Aliens have invaded the United States. No longer confined to science fiction and tabloids, aliens appear in the New York Times, Washington Post, and Wall Street Journal, at candy counters (in chocolate-covered flying saucers and Martian melon-flavored lollipops), and on Internet web sites. Aliens are at the center of a faculty battle at Harvard. They have been used to market AT&T cellular phones, Milky Way candy bars, Kodak film, Diet Coke, Stove-Top Stuffing, skateboard accessories, and abduction insurance. A Gallup poll reports that 27 percent of Americans believe space aliens have visited Earth. A Time/CNN poll finds 80 percent of its respondents believe the U.S. government is covering up knowledge of the existence of aliens.
What does the widespread American belief in extraterrestrials say about the public sphere? How common are our assumptions about what is real? Is there any such thing as "common" sense?

Problem details - According to the passage on aliens in the United States, what percentage of Americans believe space aliens have visited Earth, as reported by a Gallup poll?

Material provided -

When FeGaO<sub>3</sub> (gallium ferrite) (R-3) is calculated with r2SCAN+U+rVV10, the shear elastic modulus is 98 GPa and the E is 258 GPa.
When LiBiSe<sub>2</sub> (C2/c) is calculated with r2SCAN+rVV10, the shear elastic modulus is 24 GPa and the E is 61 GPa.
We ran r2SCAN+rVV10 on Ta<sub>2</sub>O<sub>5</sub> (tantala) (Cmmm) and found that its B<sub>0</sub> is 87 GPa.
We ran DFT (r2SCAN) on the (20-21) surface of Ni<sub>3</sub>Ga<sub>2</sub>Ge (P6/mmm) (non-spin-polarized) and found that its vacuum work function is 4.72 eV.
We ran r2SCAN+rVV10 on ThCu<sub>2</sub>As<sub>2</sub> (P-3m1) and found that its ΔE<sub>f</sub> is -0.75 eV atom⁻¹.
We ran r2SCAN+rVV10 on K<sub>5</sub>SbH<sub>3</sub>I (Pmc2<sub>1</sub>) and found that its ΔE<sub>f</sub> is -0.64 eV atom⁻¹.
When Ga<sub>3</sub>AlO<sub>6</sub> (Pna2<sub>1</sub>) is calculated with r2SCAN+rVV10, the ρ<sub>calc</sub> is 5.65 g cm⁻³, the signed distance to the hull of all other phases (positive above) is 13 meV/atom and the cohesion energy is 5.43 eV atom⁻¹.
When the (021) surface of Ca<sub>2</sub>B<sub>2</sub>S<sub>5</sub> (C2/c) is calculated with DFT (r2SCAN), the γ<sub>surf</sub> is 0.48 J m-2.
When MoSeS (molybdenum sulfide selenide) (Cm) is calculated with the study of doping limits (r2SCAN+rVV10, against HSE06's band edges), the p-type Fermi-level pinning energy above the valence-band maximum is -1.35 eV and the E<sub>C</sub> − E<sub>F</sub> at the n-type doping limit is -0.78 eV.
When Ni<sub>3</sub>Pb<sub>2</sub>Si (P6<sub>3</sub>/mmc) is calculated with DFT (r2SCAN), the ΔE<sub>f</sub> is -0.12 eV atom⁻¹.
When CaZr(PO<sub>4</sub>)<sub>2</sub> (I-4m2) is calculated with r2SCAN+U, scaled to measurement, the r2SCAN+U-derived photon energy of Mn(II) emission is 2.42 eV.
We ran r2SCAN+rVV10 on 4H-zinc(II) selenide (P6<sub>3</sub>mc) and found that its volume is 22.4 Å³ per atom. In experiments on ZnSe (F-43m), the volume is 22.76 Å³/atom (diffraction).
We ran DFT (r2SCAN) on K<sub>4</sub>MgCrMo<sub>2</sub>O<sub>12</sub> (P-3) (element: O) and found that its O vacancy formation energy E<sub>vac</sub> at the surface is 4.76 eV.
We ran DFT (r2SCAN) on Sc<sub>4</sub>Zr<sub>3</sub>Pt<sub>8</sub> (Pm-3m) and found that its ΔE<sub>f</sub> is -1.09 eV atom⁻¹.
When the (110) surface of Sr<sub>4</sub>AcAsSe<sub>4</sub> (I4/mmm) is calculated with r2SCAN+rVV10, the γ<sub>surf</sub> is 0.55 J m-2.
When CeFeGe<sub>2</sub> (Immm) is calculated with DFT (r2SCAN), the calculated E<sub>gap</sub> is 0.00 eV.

Task response - 27 percent